4 minute read  

Logging stack

Motivation

Kubernetes uses the underlying container runtime logging, which does not persist logs for stopped and destroyed containers. This makes it difficult to investigate issues in the very common case of not running containers. Gardener provides a solution to this problem for the managed cluster components, by introducing its own logging stack.

Components:

  • A Fluent-bit daemonset which works like a log collector and custom custom Golang plugin which spreads log messages to their Loki instances
  • One Loki Statefulset in the garden namespace which contains logs for the seed cluster and one per shoot namespace which contains logs for shoot’s controlplane.
  • One Grafana Deployment in garden namespace and two Deployments per shoot namespace (one exposed to the end users and one for the operators). Grafana is the UI component used in the logging stack.

How to access the logs

The first step is to authenticate in front of the Grafana ingress. The secret with the credentials can be found in garden-<project> namespace under <shoot-name>.monitoring. Logs are accessible via Grafana UI. Its URL can be found in the Logging and Monitoring section of a cluster in the Gardener Dashboard.
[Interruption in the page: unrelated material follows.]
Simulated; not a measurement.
{"formula": "Sc11Nb3O24", "space_group": "P1", "property": "point defect", "of": {"defect": "Mg on Sc's site", "site": ["Sc", "1a", 0.02, 0.7955, 0.6767]}, "method": {"name": "HSE06 supercell at one k-point, with the atoms held where r²SCAN left them after a search in PBEsol, and corrected for its size", "program": "VASP 6.6.1, with our DFT code for the band gap and the permittivities, and pydefect 0.10.1 for the correction", "known_error": "Only two deep acceptors' levels were checked, which were 0.06 and 0.13 eV deeper than measured; it binds localised holes less deeply than our study in r²SCAN, by up to 2 eV in the widest gaps."}, "notes": ["This Mg has no valence electron left to give once the defect's charge is −1, so at +1 the further holes are on the host's atoms. Only the nearest neighbours are listed, so longer bonds may be left out.", "In such a compound of Nb, HSE06's gap may be too wide as well as too narrow, and the levels' depths err with it.", "The remaining notes are on the crystal's structure and ground state.", "In a wide-gap oxide of Ti, V, Nb, Ta, Mo or W, the gap in r²SCAN is typically 0 to 15% below the measured edge of absorption, by our tests."], "caution": "Some of these results are doubtful; see the notes after them.", "values": {"host_band_gap_eV": 4.8, "stable_charges": [2, 1, -1], "transition_levels": [{"charges": "+2/+1", "above_valence_band_eV": 0.74, "below_conduction_band_eV": 4.06}, {"charges": "+1/-1", "above_valence_band_eV": 1.01, "below_conduction_band_eV": 3.79}]}, "structure": {"cell": {"a": 7.866, "b": 7.887, "c": 7.921, "alpha": 71.33, "beta": 72.25, "gamma": 72.31}, "sites": [["Sc", "1a", 0, 0, 0], ["Sc", "1a", 0.02, 0.7955, 0.6767], ["Sc", "1a", 0.1776, 0.3567, 0.8835], ["Sc", "1a", 0.2123, 0.1602, 0.5556], ["Sc", "1a", 0.3159, 0.971, 0.2177], ["Sc", "1a", 0.4994, 0.4954, 0.4864], ["Sc", "1a", 0.5347, 0.2833, 0.176], ["Sc", "1a", 0.6789, 0.8613, 0.3817], ["Sc", "1a", 0.7099, 0.6495, 0.0634], ["Sc", "1a", 0.8231, 0.4649, 0.7112], ["Sc", "1a", 0.8914, 0.1789, 0.3511], ["Nb", "1a", 0.0995, 0.5815, 0.2858], ["Nb", "1a", 0.3928, 0.6759, 0.8419], ["Nb", "1a", 0.6062, 0.0791, 0.7762], ["O", "1a", 0.0194, 0.2416, 0.7842], ["O", "1a", 0.0208, 0.3498, 0.4033], ["O", "1a", 0.0982, 0.1642, 0.1095], ["O", "1a", 0.1123, 0.9897, 0.4583], ["O", "1a", 0.1904, 0.8041, 0.1544], ["O", "1a", 0.2032, 0.8935, 0.7818], ["O", "1a", 0.2502, 0.5063, 0.0333], ["O", "1a", 0.2794, 0.5882, 0.6887], ["O", "1a", 0.3298, 0.4332, 0.3643], ["O", "1a", 0.3787, 0.2137, 0.6912], ["O", "1a", 0.4371, 0.0641, 0.3713], ["O", "1a", 0.4749, 0.1511, 0.0073], ["O", "1a", 0.52, 0.7443, 0.285], ["O", "1a", 0.5157, 0.8382, 0.8952], ["O", "1a", 0.588, 0.6626, 0.6169], ["O", "1a", 0.6056, 0.4887, 0.9466], ["O", "1a", 0.6918, 0.3027, 0.6441], ["O", "1a", 0.6911, 0.4024, 0.2686], ["O", "1a", 0.742, 0.9841, 0.5552], ["O", "1a", 0.7774, 0.0793, 0.1919], ["O", "1a", 0.8303, 0.9384, 0.8685], ["O", "1a", 0.8809, 0.7072, 0.1903], ["O", "1a", 0.9333, 0.5636, 0.8676], ["O", "1a", 0.9698, 0.6586, 0.5079]], "relaxed_in": "r²SCAN", "starting_structure": "a calculated one from the Materials Project"}, "ground_state": {"method": "r²SCAN", "program": "our DFT code", "energy_above_hull_meV_per_atom": 8, "magnetic_order": "none"}, "notes_on_the_results": {"notes": ["Charges from +3 to −1 were calculated, in a supercell of 114 atoms whose images lie 9.3 Å apart. There, at one mean-value k-point, away from Γ, VASP relaxed 17 defect structures with PBEsol, and then, with r²SCAN, the best at each charge that the defect held. A relaxation stops, often at its first step in the second functional, once it is predicted to gain under 4 meV more in the first or 8 meV in the second, and that gain is counted. One that runs out of steps may have up to 50 meV left. The size correction (after Kumagai and Oba) uses a static permittivity of 25 to 35 by axis. Of three sites it is on the one that is lowest at a charge of −1, by 0.06 and 0.10 eV in PBEsol. Its other charges were started only there, and on another site its levels may differ. Of the eleven sites that Sc has, only three were calculated.", "VASP then ran HSE06 on four of the defect's structures and on the perfect cell, with the atoms held. Those are the states that were stable in r²SCAN or might become so, and the hybrid hasn't tested any other charge. The valence-band top is the perfect cell's highest level, moved by r²SCAN's step from its k-point to the true top, and the gap of 4.8 eV is HSE06's by our DFT code.", "As the Fermi level rises through the gap, the defect's charge goes from +2 to +1, then −1. (+2/+1) lies 0.74 eV above the valence-band top and 4.06 eV below the conduction-band bottom. (+1/−1) lies 1.01 eV above the valence-band top and 3.79 eV below the conduction-band bottom. It takes more than one electron at once (negative U), and there the charge 0 lies 0.17 eV higher.", "Counting from the valence-band top, the study from r²SCAN's energies, in the same gap, has (+2/+1) at 0.79 eV; (+1/0) at 0.80 eV; (0/−1) at 0.93 eV. That study's energy at a charge of 0 isn't plain r²SCAN's, whose self-interaction tends to spread a carrier. The trapped hole's energy is taken from its orbital, as calculated in the same structure without that carrier.", "At a charge of −1, it has 6 O at 1.99 to 2.32 Å, where Sc had 6 O at 2.02 to 2.28 Å. At a charge of +1, it has 6 O at 1.92 to 2.36 Å, where Sc had 7 O at 2.02 to 2.51 Å (of which 1 O is now 2.56 Å away), and lies 0.3 Å off the site, and one O atom has moved 0.9 Å off its site, and two O have formed a bond of 1.49 Å. At a charge of +2, with one unpaired electron and 81% of the atoms' spin on two O, it has 6 O at 1.95 to 2.30 Å, where Sc had 6 O at 2.02 to 2.28 Å (of which 1 O is now 2.76 Å away), and lies 0.4 Å off the site, and one O atom has moved 1.1 Å off its site, and two O have formed a bond of 1.38 Å.", "At a charge of +2, HSE06 leaves a force of 2.1 eV/Å, net of any in the perfect cell, on an atom, so that state might gain up to some tenths of an eV by relaxing. With self-interaction taken out, the study in r²SCAN traps a hole 0.93 eV from the valence-band top, at a charge of 0. Methods can differ by half an eV or more on such a carrier, even on one structure."]}, "run_times": {"this_property": ["Our DFT code, r²SCAN single point (38 atoms, 3×3×3 k-mesh): 71 s on 4 vCPUs (AMD EPYC).", "Our DFT code, HSE06 single point with band energies (38 atoms, 12 k-points, bands at 3 k-points): 5.1 min on 16 vCPUs (Intel Xeon).", "Our DFT code, r²SCAN single point with band energies (38 atoms, 60 k-points, bands at 4 k-points): 29 s on 16 vCPUs (AMD EPYC).", "Our DFT code, r²SCAN DFPT Γ-point phonons, permittivity and Born charges with their ground state (38 atoms, 3×3×3 k-mesh, further k-points of its own for the field's response): 4.9 min on 16 vCPUs (AMD EPYC).", "pydefect, finite-size charge corrections, 31 runs: 2 to 5 s each on 4 vCPUs, summing to 91 s.", "Its runs, timed or not, include those on the perfect crystal, and the semilocal search for the defect's structures."]}}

There are two methods to explore logs:

  • The first option is to use the Explore view (available at the left side of the screen). It is used for creating log queries using the predefined filters in Loki. For example: {pod_name='prometheus-0'} or with regex: {pod_name=~'prometheus.+'}

  • The other option is to use Dashboards panel. There are custom dashboards for pod logs with one selector field for pod_name and one search field. The search field allows to filter the logs for a particular string. The following dashboards can be used for logs:

    • Garden Grafana
      • Pod Logs
      • Extensions
      • Systemd Logs
    • User Grafana
      • Kube Apiserver
      • Kube Controller Manager
      • Kube Scheduler
      • Cluster Autoscaler * Operator Grafana
    • Operator Grafana
      • All user’s dashboards
      • Kubernetes Pods

Expose logs for component to User Grafana

Exposing logs for a new component to the User’s Grafana is described here

Configuration

Fluent-bit

The Fluent-bit configurations can be found on charts/seed-bootstrap/charts/fluent-bit/templates/fluent-bit-configmap.yaml There are five different specifications:

  • SERVICE: Defines the location of the server specifications
  • INPUT: Defines the location of the input stream of the logs
  • OUTPUT: Defines the location of the output source (Loki for example)
  • FILTER: Defines filters which match specific keys
  • PARSER: Defines parsers which are used by the filters

Loki

The Loki configurations can be found on charts/seed-bootstrap/charts/loki/templates/loki-configmap.yaml

The main specifications there are:

  • Index configuration: Currently is used the following one:
    schema_config:
      configs:
      - from: 2018-04-15
        store: boltdb
        object_store: filesystem
        schema: v11
        index:
          prefix: index_
          period: 24h
  • from: is the date from which logs collection is started. Using a date in the past is okay.
  • store: The DB used for storing the index.
  • object_store: Where the data is stored
  • schema: Schema version which should be used (v11 is currently recommended)
  • index.prefix: The prefix for the index.
  • index.period: The period for updating the indices

Adding of new index happens with new config block definition. from field should start from the current day + previous index.period and should not overlap with the current index. The prefix also should be different

    schema_config:
      configs:
      - from: 2018-04-15
        store: boltdb
        object_store: filesystem
        schema: v11
        index:
          prefix: index_
          period: 24h
      - from: 2020-06-18
        store: boltdb
        object_store: filesystem
        schema: v11
        index:
          prefix: index_new_
          period: 24h
  • chunk_store_config Configuration
    chunk_store_config: 
      max_look_back_period: 336h

chunk_store_config.max_look_back_period should be the same as the retention_period

  • table_manager Configuration
    table_manager:
      retention_deletes_enabled: true
      retention_period: 336h

table_manager.retention_period is the living time for each log message. Loki will keep messages for sure for (table_manager.retention_period - index.period) time due to specification in the Loki implementation.

Grafana

The Grafana configurations can be found on charts/seed-bootstrap/charts/templates/grafana/grafana-datasources-configmap.yaml and charts/seed-monitoring/charts/grafana/tempates/grafana-datasources-configmap.yaml

This is the Loki configuration that Grafana uses:

    - name: loki
      type: loki
      access: proxy
      url: http://loki.{{ .Release.Namespace }}.svc:3100
      jsonData:
        maxLines: 5000
  • name: is the name of the datasource
  • type: is the type of the datasource
  • access: should be set to proxy
  • url: Loki’s url
  • svc: Loki’s port
  • jsonData.maxLines: The limit of the log messages which Grafana will show to the users.

Decrease this value if the browser works slowly!